There are only a few services with well-known names, and they start up before things like the scheduler are running. Most things go through the nameserver service which supports things like attestation, finite-client limits, and signature checking.

> Just use standard ELF.

Sure, there's a loader available that lets you run standard ELF files: https://github.com/betrusted-io/xous-core/tree/main/apps/app...

The bootloader uses the MiniELF format because we can make assertations about things like the order of sections and about merging multiple segments, while also stripping non-loadable sections. It would be possible to just bundle all the ELF images for all programs together, but if you're generating the loader image you might as well shrink the image a bit.

> What?? No! sbrk() is a terrible interface.
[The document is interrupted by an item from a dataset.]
Ga O O Cu Ga O O Cu Ga O O Cu Ga O O Cu Ga O O Cu Ga O O Cu Ga O O Cu Ga O O Cu Ga O O Cu Ga O O Cu Ga O O Cu Ga O O Cu Ga O O Cu Ga O O Cu Ga O O Cu Ga O O Cu Ga O O Cu Ga O O Cu Ga O O Cu Ga O O Cu Ga O O Cu Ga O O Cu Ga O O Ga N Al N N Al N Ga Ga N Al N N Al N Ga Ga N Al N N Al N Ga Ga N Al N N Al N Ga Ga N Al N N Al N Ga Ga N Al N N Al N Ga Ga N Al N N Al N Ga Ga N Al N N Al N Ga Ga N Al N N Al N Ga Ga N Al N N Al N Ga Ga N Al N N Al N Ga Ga N Al N N Al N Ga Ga N Al N N Al N Ga Ga N Al N N Al N Ga Ga N Al N N Al N Ga Ga N Al N N Al N Ga", "substrate_atoms": 120, "positions_from_the_learned_potential_A": [[-3.42, 5.72, 6.69], [-1.71, 2.86, 6.75], [-3.24, 3.86, 6.55], [-0.18, 1.85, 6.56], [-0.86, 5.72, 8.17], [-4.27, 2.86, 7.93], [-0.8, 3.89, 8.09], [-2.62, 1.83, 8.09], [-3.41, 5.72, 9.53], [-1.71, 2.86, 9.57], [-3.4, 3.87, 9.51], [-0.01, 1.86, 9.52], [-0.85, 5.73, 11.02], [-4.27, 2.86, 10.98], [-0.85, 3.88, 11.02], [-2.57, 1.85, 11.02], [-5.13, 0.0, 12.48], [-1.71, 2.86, 12.48], [-3.42, 3.88, 12.48], [0.0, 1.85, 12.48], [-2.56, 0.0, 13.96], [-4.27, 2.86, 13.96], [-0.85, 3.88, 13.96], [-2.56, 1.85, 13.96], [-5.13, 0.0, 15.44], [-1.71, 2.86, 15.44], [-3.42, 3.88, 15.44], [0.0, 1.85, 15.44], [-2.56, 0.0, 16.92], [-4.27, 2.86, 16.92], [-0.85, 3.88, 16.92], [-2.56, 1.85, 16.92], [-5.13, 0.0, 18.4], [-1.71, 2.86, 18.4], [-3.42, 3.88, 18.4], [0.0, 1.85, 18.4], [-2.56, 0.0, 19.88], [-4.27, 2.86, 19.88], [-0.85, 3.88, 19.88], [-2.56, 1.85, 19.88], [-5.13, 0.0, 21.36], [-1.71, 2.86, 21.36], [-3.42, 3.88, 21.36], [0.0, 1.85, 21.36], [-0.85, 5.73, 22.84], [-4.27, 2.87, 22.83], [-0.86, 3.87, 22.84], [-2.56, 1.85, 22.84], [-5.12, 0.03, 24.24], [-1.71, 2.86, 24.33], [-3.42, 3.9, 24.27], [0.0, 1.84, 24.29], [-2.59, 0.0, 25.73], [-4.23, 2.93, 25.8], [-0.86, 3.86, 25.8], [-2.57, 1.87, 25.8], [-5.15, 0.11, 26.78], [-1.69, 2.89, 27.38], [-3.4, 4.02, 27.15], [-0.02, 1.77, 27.22], [-8.54, 5.72, 6.69], [-6.84, 2.86, 6.75], [-8.36, 3.86, 6.55], [-5.31, 1.85, 6.56], [-5.98, 5.72, 8.17], [-9.4, 2.86, 7.93], [-5.92, 3.89, 8.09], [-7.75, 1.83, 8.09], [-8.54, 5.72, 9.53], [-6.84, 2.86, 9.57], [-8.53, 3.87, 9.51], [-5.14, 1.86, 9.52], [-5.98, 5.73, 11.02], [0.85, 2.86, 10.98], [-5.98, 3.88, 11.02], [-7.69, 1.85, 11.02], [-10.25, 0.0, 12.48], [-6.84, 2.86, 12.48], [-8.54, 3.88, 12.48], [-5.13, 1.85, 12.48], [-7.69, 0.0, 13.96], [-9.4, 2.86, 13.96], [-5.98, 3.88, 13.96], [-7.69, 1.85, 13.96], [-10.25, 0.0, 15.44], [-6.84, 2.86, 15.44], [-8.54, 3.88, 15.44], [-5.13, 1.85, 15.44], [-7.69, 0.0, 16.92], [-9.4, 2.86, 16.92], [-5.98, 3.88, 16.92], [-7.69, 1.85, 16.92], [-10.25, 0.0, 18.4], [-6.84, 2.86, 18.4], [-8.54, 3.88, 18.4], [-5.13, 1.85, 18.4], [-7.69, 0.0, 19.88], [-9.4, 2.86, 19.88], [-5.98, 3.88, 19.88], [-7.69, 1.85, 19.88], [-10.25, 0.0, 21.36], [-6.84, 2.86, 21.36], [-8.54, 3.88, 21.36], [-5.13, 1.85, 21.36], [-7.69, 0.0, 22.82], [0.85, 2.86, 22.83], [-5.98, 3.88, 22.83], [-7.69, 1.85, 22.84], [1.7, 5.71, 24.24], [-6.84, 2.88, 24.3], [-8.55, 3.86, 24.3], [-5.13, 1.88, 24.32], [-7.68, 0.02, 25.85], [0.82, 2.82, 25.82], [-5.98, 3.9, 25.8], [-7.67, 1.87, 25.82], [1.51, 5.71, 26.78], [-6.8, 2.89, 27.2], [-8.63, 3.92, 27.16], [-5.06, 1.91, 27.24], [-6.32, 2.79, 49.2], [-4.62, 2.27, 49.45], [-4.56, 0.69, 48.56], [-2.8, 0.15, 48.41], [-5.13, 0.87, 46.73], [-6.9, 1.4, 46.62], [-2.31, 1.56, 45.7], [-4.15, 2.13, 45.71], [-6.49, 2.84, 43.86], [-4.65, 2.28, 43.85], [-4.56, 0.69, 42.9], [-2.79, 0.15, 42.84], [-5.14, 0.86, 41.13], [-6.9, 1.41, 41.07], [-2.3, 1.57, 40.12], [-4.14, 2.12, 40.11], [-6.49, 2.84, 38.27], [-4.65, 2.28, 38.26], [-4.56, 0.69, 37.31], [-2.79, 0.15, 37.25], [-5.14, 0.86, 35.54], [-6.9, 1.41, 35.48], [-2.3, 1.57, 34.53], [-4.14, 2.12, 34.52], [-6.49, 2.84, 32.68], [-4.66, 2.25, 32.68], [-4.55, 0.66, 31.73], [-2.77, 0.15, 31.6], [-5.14, 0.77, 29.96], [-6.91, 1.33, 29.89], [-2.32, 1.67, 28.89], [-4.17, 2.06, 28.99], [-1.62, 1.36, 49.2], [0.08, 0.84, 49.45], [-8.41, 4.99, 48.56], [-6.65, 4.45, 48.41], [1.28, 5.16, 46.73], [-0.49, 5.7, 46.62], [-7.86, 0.13, 45.7], [-9.7, 0.7, 45.71], [-1.79, 1.41, 43.86], [0.05, 0.85, 43.85], [-8.4, 4.99, 42.9], [-6.63, 4.44, 42.84], [1.27, 5.16, 41.13], [-0.5, 5.7, 41.07], [-7.85, 0.13, 40.12], [-9.69, 0.69, 40.11], [-1.79, 1.41, 38.27], [0.05, 0.85, 38.26], [-8.4, 4.99, 37.31], [-6.63, 4.44, 37.25], [1.27, 5.16, 35.54], [-0.5, 5.7, 35.48], [-7.85, 0.13, 34.53], [-9.69, 0.69, 34.52], [-1.79, 1.39, 32.69], [0.05, 0.87, 32.68], [-8.4, 5.02, 31.72], [-6.64, 4.45, 31.67], [1.28, 5.27, 29.93], [-2.21, 0.01, 29.75], [-7.83, 0.12, 28.89], [-9.57, 0.78, 28.98], [-5.47, 5.65, 49.2], [-3.77, 5.13, 49.45], [-3.71, 3.56, 48.56], [-1.95, 3.01, 48.41], [-4.28, 3.73, 46.73], [-6.04, 4.27, 46.62], [-1.45, 4.43, 45.7], [-3.29, 4.99, 45.71], [-5.63, 5.7, 43.86], [-3.8, 5.15, 43.85], [-3.7, 3.56, 42.9], [-1.93, 3.01, 42.84], [-4.28, 3.72, 41.13], [-6.05, 4.27, 41.07], [-1.44, 4.43, 40.12], [-3.28, 4.99, 40.11], [-5.63, 5.7, 38.27], [-3.8, 5.15, 38.26], [-3.7, 3.56, 37.31], [-1.93, 3.01, 37.25], [-4.28, 3.72, 35.54], [-6.05, 4.27, 35.48], [-1.44, 4.43, 34.53], [-3.28, 4.99, 34.52], [-5.63, 5.7, 32.69], [-3.8, 5.12, 32.68], [-3.73, 3.53, 31.75], [-1.95, 3.02, 31.72], [-4.32, 3.67, 29.98], [-6.06, 4.31, 29.88], [-1.37, 4.32, 28.91], [-3.21, 4.84, 29.04], [-0.77, 4.22, 49.2], [0.93, 3.7, 49.45], [-9.26, 2.12, 48.56], [-7.5, 1.58, 48.41], [0.42, 2.3, 46.73], [-1.34, 2.83, 46.62], [-7.01, 3.0, 45.7], [-8.85, 3.56, 45.71], [-0.93, 4.27, 43.86], [0.9, 3.71, 43.85], [-9.26, 2.12, 42.9], [-7.49, 1.58, 42.84], [0.42, 2.29, 41.13], [-1.35, 2.84, 41.07], [-7.0, 3.0, 40.12], [-8.83, 3.56, 40.11], [-0.93, 4.27, 38.27], [0.9, 3.71, 38.26], [-9.26, 2.12, 37.31], [-7.49, 1.58, 37.25], [0.42, 2.29, 35.54], [-1.35, 2.84, 35.48], [-7.0, 3.0, 34.53], [-8.83, 3.56, 34.52], [-0.93, 4.29, 32.68], [0.91, 3.73, 32.67], [-9.23, 2.13, 31.77], [-7.47, 1.57, 31.67], [0.43, 2.34, 30.02], [-1.35, 2.83, 30.0], [-7.02, 2.97, 29.05], [-8.83, 3.62, 29.06]], "relaxed_positions_A": [[-3.42, 5.72, 6.69], [-1.71, 2.86, 6.75], [-3.24, 3.86, 6.55], [-0.18, 1.85, 6.56], [-0.86, 5.72, 8.17], [-4.27, 2.86, 7.93], [-0.8, 3.89, 8.09], [-2.62, 1.83, 8.09], [-3.41, 5.72, 9.53], [-1.71, 2.86, 9.57], [-3.4, 3.87, 9.51], [-0.01, 1.86, 9.52], [-0.85, 5.73, 11.02], [-4.27, 2.86, 10.98], [-0.85, 3.88, 11.02], [-2.57, 1.85, 11.02], [-5.13, 0.0, 12.48], [-1.71, 2.86, 12.48], [-3.42, 3.88, 12.48], [0.0, 1.85, 12.48], [-2.56, 0.0, 13.96], [-4.27, 2.86, 13.96], [-0.85, 3.88, 13.96], [-2.56, 1.85, 13.96], [-5.13, 0.0, 15.44], [-1.71, 2.86, 15.44], [-3.42, 3.88, 15.44], [0.0, 1.85, 15.44], [-2.56, 0.0, 16.92], [-4.27, 2.86, 16.92], [-0.85, 3.88, 16.92], [-2.56, 1.85, 16.92], [-5.13, 0.0, 18.4], [-1.71, 2.86, 18.4], [-3.42, 3.88, 18.4], [0.0, 1.85, 18.4], [-2.56, 0.0, 19.88], [-4.27, 2.86, 19.88], [-0.85, 3.88, 19.88], [-2.56, 1.85, 19.88], [-5.13, 0.0, 21.36], [-1.71, 2.86, 21.36], [-3.42, 3.88, 21.36], [0.0, 1.85, 21.36], [-0.86, 5.72, 22.84], [-4.27, 2.87, 22.83], [-0.86, 3.87, 22.83], [-2.56, 1.85, 22.83], [-5.12, 0.02, 24.22], [-1.71, 2.86, 24.33], [-3.42, 3.9, 24.27], [0.0, 1.84, 24.29], [-2.59, 0.0, 25.72], [-4.23, 2.92, 25.8], [-0.86, 3.86, 25.79], [-2.57, 1.87, 25.79], [-5.15, 0.09, 26.77], [-1.69, 2.89, 27.38], [-3.4, 4.0, 27.15], [-0.01, 1.78, 27.22], [-8.54, 5.72, 6.69], [-6.84, 2.86, 6.75], [-8.36, 3.86, 6.55], [-5.31, 1.85, 6.56], [-5.98, 5.72, 8.17], [-9.4, 2.86, 7.93], [-5.92, 3.89, 8.09], [-7.75, 1.83, 8.09], [-8.54, 5.72, 9.53], [-6.84, 2.86, 9.57], [-8.53, 3.87, 9.51], [-5.14, 1.86, 9.52], [-5.98, 5.73, 11.02], [0.85, 2.86, 10.98], [-5.98, 3.88, 11.02], [-7.69, 1.85, 11.02], [-10.25, 0.0, 12.48], [-6.84, 2.86, 12.48], [-8.54, 3.88, 12.48], [-5.13, 1.85, 12.48], [-7.69, 0.0, 13.96], [-9.4, 2.86, 13.96], [-5.98, 3.88, 13.96], [-7.69, 1.85, 13.96], [-10.25, 0.0, 15.44], [-6.84, 2.86, 15.44], [-8.54, 3.88, 15.44], [-5.13, 1.85, 15.44], [-7.69, 0.0, 16.92], [-9.4, 2.86, 16.92], [-5.98, 3.88, 16.92], [-7.69, 1.85, 16.92], [-10.25, 0.0, 18.4], [-6.84, 2.86, 18.4], [-8.54, 3.88, 18.4], [-5.13, 1.85, 18.4], [-7.69, 0.0, 19.88], [-9.4, 2.86, 19.88], [-5.98, 3.88, 19.88], [-7.69, 1.85, 19.88], [-10.25, 0.0, 21.36], [-6.84, 2.86, 21.36], [-8.54, 3.88, 21.36], [-5.13, 1.85, 21.36], [-7.69, 0.0, 22.83], [0.85, 2.86, 22.84], [-5.98, 3.88, 22.83], [-7.69, 1.85, 22.83], [1.7, 5.71, 24.22], [-6.84, 2.87, 24.3], [-8.55, 3.86, 24.3], [-5.13, 1.87, 24.31], [-7.69, 0.02, 25.8], [0.82, 2.83, 25.81], [-5.98, 3.9, 25.79], [-7.67, 1.86, 25.82], [1.54, 5.72, 26.76], [-6.8, 2.89, 27.2], [-8.63, 3.92, 27.16], [-5.06, 1.9, 27.24], [-6.31, 2.79, 49.21], [-4.62, 2.27, 49.46], [-4.55, 0.69, 48.58], [-2.8, 0.15, 48.43], [-5.13, 0.87, 46.75], [-6.89, 1.4, 46.63], [-2.3, 1.56, 45.72], [-4.14, 2.13, 45.73], [-6.48, 2.84, 43.88], [-4.64, 2.28, 43.87], [-4.55, 0.69, 42.92], [-2.78, 0.15, 42.86], [-5.13, 0.86, 41.15], [-6.9, 1.41, 41.09], [-2.29, 1.57, 40.14], [-4.13, 2.13, 40.13], [-6.48, 2.84, 38.29], [-4.64, 2.28, 38.28], [-4.55, 0.69, 37.33], [-2.78, 0.15, 37.27], [-5.13, 0.86, 35.56], [-6.9, 1.41, 35.5], [-2.29, 1.57, 34.55], [-4.13, 2.13, 34.54], [-6.48, 2.84, 32.7], [-4.66, 2.25, 32.69], [-4.55, 0.66, 31.74], [-2.77, 0.15, 31.61], [-5.13, 0.77, 29.97], [-6.91, 1.34, 29.9], [-2.33, 1.67, 28.9], [-4.18, 2.07, 28.98], [-1.61, 1.36, 49.21], [0.08, 0.84, 49.46], [-8.4, 4.99, 48.58], [-6.64, 4.45, 48.43], [1.28, 5.16, 46.75], [-0.48, 5.7, 46.63], [-7.86, 0.13, 45.72], [-9.7, 0.7, 45.73], [-1.78, 1.41, 43.88], [0.06, 0.85, 43.87], [-8.4, 4.99, 42.92], [-6.63, 4.44, 42.86], [1.28, 5.16, 41.15], [-0.49, 5.7, 41.09], [-7.85, 0.14, 40.14], [-9.68, 0.69, 40.13], [-1.78, 1.41, 38.29], [0.06, 0.85, 38.28], [-8.4, 4.99, 37.33], [-6.63, 4.44, 37.27], [1.28, 5.16, 35.56], [-0.49, 5.7, 35.5], [-7.85, 0.14, 34.55], [-9.68, 0.69, 34.54], [-1.79, 1.39, 32.7], [0.05, 0.87, 32.7], [-8.4, 5.02, 31.73], [-6.64, 4.45, 31.68], [1.28, 5.27, 29.94], [-2.21, 0.01, 29.76], [-7.84, 0.13, 28.91], [-9.58, 0.79, 28.97], [-5.46, 5.65, 49.21], [-3.76, 5.13, 49.46], [-3.7, 3.56, 48.58], [-1.94, 3.02, 48.43], [-4.27, 3.73, 46.75], [-6.04, 4.27, 46.63], [-1.45, 4.43, 45.72], [-3.29, 4.99, 45.73], [-5.63, 5.71, 43.88], [-3.79, 5.15, 43.87], [-3.7, 3.56, 42.92], [-1.93, 3.01, 42.86], [-4.28, 3.72, 41.15], [-6.04, 4.27, 41.09], [-1.44, 4.43, 40.14], [-3.28, 4.99, 40.13], [-5.63, 5.71, 38.29], [-3.79, 5.15, 38.28], [-3.7, 3.56, 37.33], [-1.93, 3.01, 37.27], [-4.28, 3.72, 35.56], [-6.04, 4.27, 35.5], [-1.44, 4.43, 34.55], [-3.28, 4.99, 34.54], [-5.63, 5.7, 32.7], [-3.8, 5.13, 32.69], [-3.72, 3.53, 31.76], [-1.95, 3.02, 31.73], [-4.32, 3.68, 29.99], [-6.06, 4.32, 29.89], [-1.38, 4.33, 28.92], [-3.21, 4.85, 29.03], [-0.76, 4.22, 49.21], [0.94, 3.7, 49.46], [-9.25, 2.13, 48.58], [-7.5, 1.58, 48.43], [0.43, 2.3, 46.75], [-1.34, 2.84, 46.63], [-7.0, 3.0, 45.72], [-8.84, 3.56, 45.73], [-0.93, 4.27, 43.88], [0.91, 3.72, 43.87], [-9.25, 2.13, 42.92], [-7.48, 1.58, 42.86], [0.42, 2.29, 41.15], [-1.35, 2.84, 41.09], [-6.99, 3.0, 40.14], [-8.83, 3.56, 40.13], [-0.93, 4.27, 38.29], [0.91, 3.72, 38.28], [-9.25, 2.13, 37.33], [-7.48, 1.58, 37.27], [0.42, 2.29, 35.56], [-1.35, 2.84, 35.5], [-6.99, 3.0, 34.55], [-8.83, 3.56, 34.54], [-0.92, 4.29, 32.69], [0.91, 3.74, 32.69], [-9.23, 2.14, 31.77], [-7.47, 1.57, 31.69], [0.43, 2.35, 30.02], [-1.35, 2.83, 30.01], [-7.02, 2.98, 29.05], [-8.83, 3.62, 29.06]], "largest_force_eV_per_A": 0.048}, "run_times": ["structure search with the learned potential PET-MAD and D3 (248 atoms): 411 s on 16 vCPUs (AMD EPYC).", "r²SCAN+rVV10 potentials and edges of a bulk crystal in our DFT code, 2 runs (4 to 8 atoms): 4 to 5 s each on 16 vCPUs (AMD EPYC).", "HSE06 band edges of a bulk crystal in our DFT code, 2 runs (4 to 8 atoms): 7 to 13 s each on 16 vCPUs (AMD EPYC, Intel Xeon).", "r²SCAN+rVV10 relaxation of a slab in our DFT code, 3 runs (120 to 248 atoms): 84 to 1,096 s each on 16 vCPUs (AMD EPYC).", "r²SCAN+rVV10 single point of a slab in our DFT code, 3 runs (120 to 248 atoms): 61 to 592 s each on 16 vCPUs (Intel Xeon)."]}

Then you can call `MapMemory(NULL, NULL, [size], RWX)`: https://docs.rs/xous/latest/xous/syscall/fn.map_memory.html

Yocto? Nobody is expecting Yocto for deeply embedded systems likely to be built on this OS. It’s closer to FreeRTOS, Zephyr, Embassy, but with this additional hardware-level safety guarantees.
My Yocto point might be colored by my experience of having seen multiple teams stick with Yocto beyond (IMHO) the point of pain and reason due to familiarity and industry inertia.
> An OS has no business dictating implementation language.

As opposed to all those OSes that only publish headers in one language right that require everyone to go through heroic effort to interoperate with it?

> This mechanism seems ripe for squatting attacks. How do I know I'm talking to the service I want to contact instead of somebody squatting the name?

Nobody is going to stop you from typosquatting yourself, no

> As opposed to all those OSes that only publish headers in one language right that require everyone to go through heroic effort to interoperate with it?

Everyone can speak C ABI. It's just a matter of making memory and registers spell out the right things.

Only Rust can speak to a Rust API that needs monomorphization before it can be used. I'd have the same objection to an OS project based on a C++ API, BTW. (Android gets this wrong for some of their HALs, sadly.)

> Nobody is going to stop you from typosquatting yourself, no

True, but if it's about the same amount of work either way, you might as well design the system such that it could conceivably run services at different trust levels.

And if you don't have different trust levels? Why not just stick everything in one address space, like Midori?

I can see a case for something simpler and more streamlined than your typical Unix system, but I imagine that thing being something more this Zephyr or FreeRTOS and not require an MMU. This project does require an MMU and virtual memory.

I appreciate the effort that's gone into Xous, but I'm not sure who it's for except Rust fans who really like greenfield projects. It's just as alien as seL4 but without the mathematical correctness assurances.

I think it'd be cool to make something like this a middleware layer atop seL4 that helps make building systems with it practical.